In order to structure an organization for change, business leaders need to think and act differently … need to manage differently … and need to compete differently.
Every organization has “black spaces” and “white spaces” within their structure. “Black spaces” refer to those functional areas the organization has formally defined such as the departments and functions of the organization, as well as the people to staff them … in other words, the boxes on your organizational chart. Most organizations manage their “black spaces” or manage vertically effectively.
“White spaces” refer to those areas where the functional or departmental ‘hand-offs’ take place. Hand-offs typically are not formally defined and in most cases are unclear. There usually isn’t any one person with authority over them. However, it’s in these “white spaces” where innovation, creativity, and out of the box thinking can occur.
Organizations that manage and maximize both the “black and white spaces” often find they have the resources and are able to adapt to change much more quickly. Why? Well, in lieu of managing just the vertical silos, managing horizontally allows organizations to create cross-functional teams.

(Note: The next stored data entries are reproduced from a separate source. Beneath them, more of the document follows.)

Relaxed structures: Ag2CuPSe4

In Ag2CuPSe4, every P atom was replaced by As or Sb. Each began in the structure of Ag2CuPSe4, and the atoms and the lattice relaxed within its symmetry.

Ag2CuPSe4 (I-4), relaxed in PBEsol (our DFT code):
{"group": "I-4", "cell": {"a": 5.834, "c": 10.63}, "sites": [["Ag", "2a", 0, 0, 0], ["Ag", "2d", 0, 0.5, 0.75], ["Cu", "2b", 0, 0, 0.5], ["P", "2c", 0, 0.5, 0.25], ["Se", "8g", 0.2078, 0.2612, 0.3736]]}

Ag2CuPSe4 (I-4), relaxed in GAM (VASP):
{"group": "I-4", "cell": {"a": 6.138, "c": 10.937}, "sites": [["Ag", "2a", 0, 0, 0], ["Ag", "2d", 0, 0.5, 0.75], ["Cu", "2b", 0, 0, 0.5], ["P", "2c", 0, 0.5, 0.25], ["Se", "8g", 0.1925, 0.275, 0.3684]]}

Ag2CuPSe4 (I-4), relaxed in r2SCAN+D3(BJ) (our DFT code):
{"group": "I-4", "cell": {"a": 5.91, "c": 10.466}, "sites": [["Ag", "2a", 0, 0, 0], ["Ag", "2d", 0, 0.5, 0.75], ["Cu", "2b", 0, 0, 0.5], ["P", "2c", 0, 0.5, 0.25], ["Se", "8g", 0.2028, 0.2642, 0.3729]]}

Ag2CuPSe4 (I-4), relaxed in SCAN0 (VASP):
{"group": "I-4", "cell": {"a": 5.917, "c": 10.532}, "sites": [["Ag", "2a", 0, 0, 0], ["Ag", "2d", 0, 0.5, 0.75], ["Cu", "2b", 0, 0, 0.5], ["P", "2c", 0, 0.5, 0.25], ["Se", "8g", 0.2001, 0.2693, 0.3714]]}

Ag2CuPSe4 (I-4), relaxed in HSE06 (VASP):
{"group": "I-4", "cell": {"a": 5.941, "c": 10.701}, "sites": [["Ag", "2a", 0, 0, 0], ["Ag", "2d", 0, 0.5, 0.75], ["Cu", "2b", 0, 0, 0.5], ["P", "2c", 0, 0.5, 0.25], ["Se", "8g", 0.2008, 0.2693, 0.3709]]}

Ag2CuPSe4 (I-4), relaxed in LDA (CP2K):
{"group": "I-4", "cell": {"a": 5.777, "c": 10.643}, "sites": [["Ag", "2a", 0, 0, 0], ["Ag", "2d", 0, 0.5, 0.75], ["Cu", "2b", 0, 0, 0.5], ["P", "2c", 0, 0.5, 0.25], ["Se", "8g", 0.2098, 0.2601, 0.3737]]}

Ag2CuAsSe4 (I-4), relaxed in PBEsol (our DFT code):
{"group": "I-4", "cell": {"a": 5.87, "c": 10.974}, "sites": [["Ag", "2a", 0, 0, 0], ["Ag", "2d", 0, 0.5, 0.75], ["As", "2c", 0, 0.5, 0.25], ["Cu", "2b", 0, 0, 0.5], ["Se", "8g", 0.2198, 0.2489, 0.3789]]}

Ag2CuAsSe4 (I-4), relaxed in GAM (VASP):
{"group": "I-4", "cell": {"a": 6.188, "c": 11.256}, "sites": [["Ag", "2a", 0, 0, 0], ["Ag", "2d", 0, 0.5, 0.75], ["As", "2c", 0, 0.5, 0.25], ["Cu", "2b", 0, 0, 0.5], ["Se", "8g", 0.2037, 0.2623, 0.3741]]}

Ag2CuAsSe4 (I-4), relaxed in r2SCAN+D3(BJ) (our DFT code):
{"group": "I-4", "cell": {"a": 5.943, "c": 10.81}, "sites": [["Ag", "2a", 0, 0, 0], ["Ag", "2d", 0, 0.5, 0.75], ["As", "2c", 0, 0.5, 0.25], ["Cu", "2b", 0, 0, 0.5], ["Se", "8g", 0.2137, 0.2527, 0.3779]]}

Ag2CuAsSe4 (I-4), relaxed in SCAN0 (VASP):
{"group": "I-4", "cell": {"a": 5.954, "c": 10.826}, "sites": [["Ag", "2a", 0, 0, 0], ["Ag", "2d", 0, 0.5, 0.75], ["As", "2c", 0, 0.5, 0.25], ["Cu", "2b", 0, 0, 0.5], ["Se", "8g", 0.2098, 0.2591, 0.3758]]}

Ag2CuAsSe4 (I-4), relaxed in HSE06 (VASP):
{"group": "I-4", "cell": {"a": 5.984, "c": 11.011}, "sites": [["Ag", "2a", 0, 0, 0], ["Ag", "2d", 0, 0.5, 0.75], ["As", "2c", 0, 0.5, 0.25], ["Cu", "2b", 0, 0, 0.5], ["Se", "8g", 0.2104, 0.2594, 0.3753]]}

Ag2CuAsSe4 (I-4), relaxed in LDA (CP2K):
{"group": "I-4", "cell": {"a": 5.817, "c": 10.979}, "sites": [["Ag", "2a", 0, 0, 0], ["Ag", "2d", 0, 0.5, 0.75], ["As", "2c", 0, 0.5, 0.25], ["Cu", "2b", 0, 0, 0.5], ["Se", "8g", 0.222, 0.2477, 0.379]]}

Ag2CuSbSe4 (I-4), relaxed in PBEsol (our DFT code):
{"group": "I-4", "cell": {"a": 5.929, "c": 11.376}, "sites": [["Ag", "2a", 0, 0, 0], ["Ag", "2d", 0, 0.5, 0.75], ["Cu", "2b", 0, 0, 0.5], ["Sb", "2c", 0, 0.5, 0.25], ["Se", "8g", 0.2317, 0.2364, 0.3839]]}

Ag2CuSbSe4 (I-4), relaxed in GAM (VASP):
{"group": "I-4", "cell": {"a": 6.25, "c": 11.71}, "sites": [["Ag", "2a", 0, 0, 0], ["Ag", "2d", 0, 0.5, 0.75], ["Cu", "2b", 0, 0, 0.5], ["Sb", "2c", 0, 0.5, 0.25], ["Se", "8g", 0.2155, 0.25, 0.3786]]}

Ag2CuSbSe4 (I-4), relaxed in r2SCAN+D3(BJ) (our DFT code):
{"group": "I-4", "cell": {"a": 5.989, "c": 11.287}, "sites": [["Ag", "2a", 0, 0, 0], ["Ag", "2d", 0, 0.5, 0.75], ["Cu", "2b", 0, 0, 0.5], ["Sb", "2c", 0, 0.5, 0.25], ["Se", "8g", 0.2259, 0.2401, 0.3826]]}

Ag2CuSbSe4 (I-4), relaxed in SCAN0 (VASP):
{"group": "I-4", "cell": {"a": 5.992, "c": 11.352}, "sites": [["Ag", "2a", 0, 0, 0], ["Ag", "2d", 0, 0.5, 0.75], ["Cu", "2b", 0, 0, 0.5], ["Sb", "2c", 0, 0.5, 0.25], ["Se", "8g", 0.2222, 0.2462, 0.3801]]}

Ag2CuSbSe4 (I-4), relaxed in HSE06 (VASP):
{"group": "I-4", "cell": {"a": 6.04, "c": 11.454}, "sites": [["Ag", "2a", 0, 0, 0], ["Ag", "2d", 0, 0.5, 0.75], ["Cu", "2b", 0, 0, 0.5], ["Sb", "2c", 0, 0.5, 0.25], ["Se", "8g", 0.2221, 0.2472, 0.3797]]}

Ag2CuSbSe4 (I-4), relaxed in LDA (CP2K):
{"group": "I-4", "cell": {"a": 5.881, "c": 11.354}, "sites": [["Ag", "2a", 0, 0, 0], ["Ag", "2d", 0, 0.5, 0.75], ["Cu", "2b", 0, 0, 0.5], ["Sb", "2c", 0, 0.5, 0.25], ["Se", "8g", 0.2338, 0.2354, 0.3841]]}

Ag2CuSbSe4 (I-4), held on the lattice of Ag2CuPSe4, relaxed in r2SCAN (our DFT code):
{"group": "I-4", "cell": {"a": 5.938, "c": 10.584}, "sites": [["Ag", "2a", 0, 0, 0], ["Ag", "2d", 0, 0.5, 0.75], ["Cu", "2b", 0, 0, 0.5], ["Sb", "2c", 0, 0.5, 0.25], ["Se", "8g", 0.2285, 0.2388, 0.3841]]}

Ag2CuSbSe4 (I-4), held on the lattice of Ag2CuPSe4, relaxed in PBEsol (our DFT code):
{"group": "I-4", "cell": {"a": 5.834, "c": 10.63}, "sites": [["Ag", "2a", 0, 0, 0], ["Ag", "2d", 0, 0.5, 0.75], ["Cu", "2b", 0, 0, 0.5], ["Sb", "2c", 0, 0.5, 0.25], ["Se", "8g", 0.2344, 0.2351, 0.3853]]}

Ag2CuSbSe4 (I-4), held on the lattice of Ag2CuPSe4, relaxed in GAM (VASP):
{"group": "I-4", "cell": {"a": 6.137, "c": 10.937}, "sites": [["Ag", "2a", 0, 0, 0], ["Ag", "2d", 0, 0.5, 0.75], ["Cu", "2b", 0, 0, 0.5], ["Sb", "2c", 0, 0.5, 0.25], ["Se", "8g", 0.2196, 0.2467, 0.3811]]}

Ag2CuSbSe4 (I-4), held on the lattice of Ag2CuPSe4, relaxed in r2SCAN+D3(BJ) (our DFT code):
{"group": "I-4", "cell": {"a": 5.91, "c": 10.465}, "sites": [["Ag", "2a", 0, 0, 0], ["Ag", "2d", 0, 0.5, 0.75], ["Cu", "2b", 0, 0, 0.5], ["Sb", "2c", 0, 0.5, 0.25], ["Se", "8g", 0.2293, 0.2384, 0.3843]]}

Ag2CuSbSe4 (I-4), held on the lattice of Ag2CuPSe4, relaxed in SCAN0 (VASP):
{"group": "I-4", "cell": {"a": 5.917, "c": 10.533}, "sites": [["Ag", "2a", 0, 0, 0], ["Ag", "2d", 0, 0.5, 0.75], ["Cu", "2b", 0, 0, 0.5], ["Sb", "2c", 0, 0.5, 0.25], ["Se", "8g", 0.2259, 0.2432, 0.3826]]}

Ag2CuSbSe4 (I-4), held on the lattice of Ag2CuPSe4, relaxed in HSE06 (VASP):
{"group": "I-4", "cell": {"a": 5.942, "c": 10.702}, "sites": [["Ag", "2a", 0, 0, 0], ["Ag", "2d", 0, 0.5, 0.75], ["Cu", "2b", 0, 0, 0.5], ["Sb", "2c", 0, 0.5, 0.25], ["Se", "8g", 0.2261, 0.2439, 0.3821]]}

Ag2CuSbSe4 (I-4), held on the lattice of Ag2CuPSe4, relaxed in LDA (CP2K):
{"group": "I-4", "cell": {"a": 5.778, "c": 10.642}, "sites": [["Ag", "2a", 0, 0, 0], ["Ag", "2d", 0, 0.5, 0.75], ["Cu", "2b", 0, 0, 0.5], ["Sb", "2c", 0, 0.5, 0.25], ["Se", "8g", 0.2347, 0.7647, 0.6149]]}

Cross-functional teams are better equipped to better assess, change, and adapt because the team is comprised of individuals from multiple departments or functions which by their collective knowledge and cooperation leads to less re-work, waste, and/or scrap, shortened lead times, improvement in quality, increased innovation, and more solid customer relationships.
What would less re-work, waste, and/or scrap, shortened lead times, improved quality, increased innovation, and more solid customer relationships mean to your organization?